> **INSTRUCTIONS TO FOLLOW**
Using the album write-up below, decide whether each statement agrees with it, answering yes or no and quoting the deciding words exactly: (a) Only one member of the band can sing. (b) Seven Tides is the new album by Apple Of My Eye. (c) Arran Glass is the band's drummer.

PROVIDED PASSAGE Block Start

Seven Tides the new album by Apple Of My Eye is one of the most original and enjoyable records of this year. A combination of some striking songs, great playing, but above all their voices proves to be their trump card as all of the band can sing. The record possesses an immediacy and elegant yet deceptive simplicity, which belies the intricacies that are unquestionably involved. I managed to catch-up with the band’s guitarist and singer Arran Glass who offered tales of how this exciting young combo got their sea legs.

PROVIDED PASSAGE Block End
COLLECTED MATERIAL Block Start

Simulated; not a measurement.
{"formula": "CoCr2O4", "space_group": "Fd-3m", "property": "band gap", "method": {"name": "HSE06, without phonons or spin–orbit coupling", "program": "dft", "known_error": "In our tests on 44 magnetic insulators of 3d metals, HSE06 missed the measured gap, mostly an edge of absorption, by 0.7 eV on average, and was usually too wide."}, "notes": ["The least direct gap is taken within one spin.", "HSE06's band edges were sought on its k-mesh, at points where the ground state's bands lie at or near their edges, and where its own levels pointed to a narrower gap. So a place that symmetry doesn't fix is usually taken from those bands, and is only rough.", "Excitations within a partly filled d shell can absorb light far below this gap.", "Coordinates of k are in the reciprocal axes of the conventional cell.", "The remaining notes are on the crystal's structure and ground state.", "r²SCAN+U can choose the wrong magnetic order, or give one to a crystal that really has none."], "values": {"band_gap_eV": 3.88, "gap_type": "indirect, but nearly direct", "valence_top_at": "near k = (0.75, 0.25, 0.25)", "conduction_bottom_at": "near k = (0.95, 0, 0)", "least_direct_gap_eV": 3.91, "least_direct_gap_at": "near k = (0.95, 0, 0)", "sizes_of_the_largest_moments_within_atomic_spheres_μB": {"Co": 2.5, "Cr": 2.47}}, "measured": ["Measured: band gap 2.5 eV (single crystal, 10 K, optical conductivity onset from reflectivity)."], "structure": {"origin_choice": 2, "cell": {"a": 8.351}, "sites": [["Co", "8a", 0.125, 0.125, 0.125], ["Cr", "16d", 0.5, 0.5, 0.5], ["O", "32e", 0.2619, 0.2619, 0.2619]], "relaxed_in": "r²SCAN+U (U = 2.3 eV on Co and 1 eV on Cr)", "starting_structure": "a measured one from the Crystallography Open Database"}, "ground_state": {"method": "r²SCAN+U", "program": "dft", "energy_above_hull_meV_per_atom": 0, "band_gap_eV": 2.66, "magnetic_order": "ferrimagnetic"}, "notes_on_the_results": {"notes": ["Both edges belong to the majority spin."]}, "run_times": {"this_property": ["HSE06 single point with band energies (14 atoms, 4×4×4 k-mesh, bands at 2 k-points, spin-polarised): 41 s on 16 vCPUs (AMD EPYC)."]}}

COLLECTED MATERIAL Block End

> **TASK OUTPUT**
(a) No: "all of the band can sing". (b) Yes: "Seven Tides the new album by Apple Of My Eye". (c) No: "the band’s guitarist and singer Arran Glass".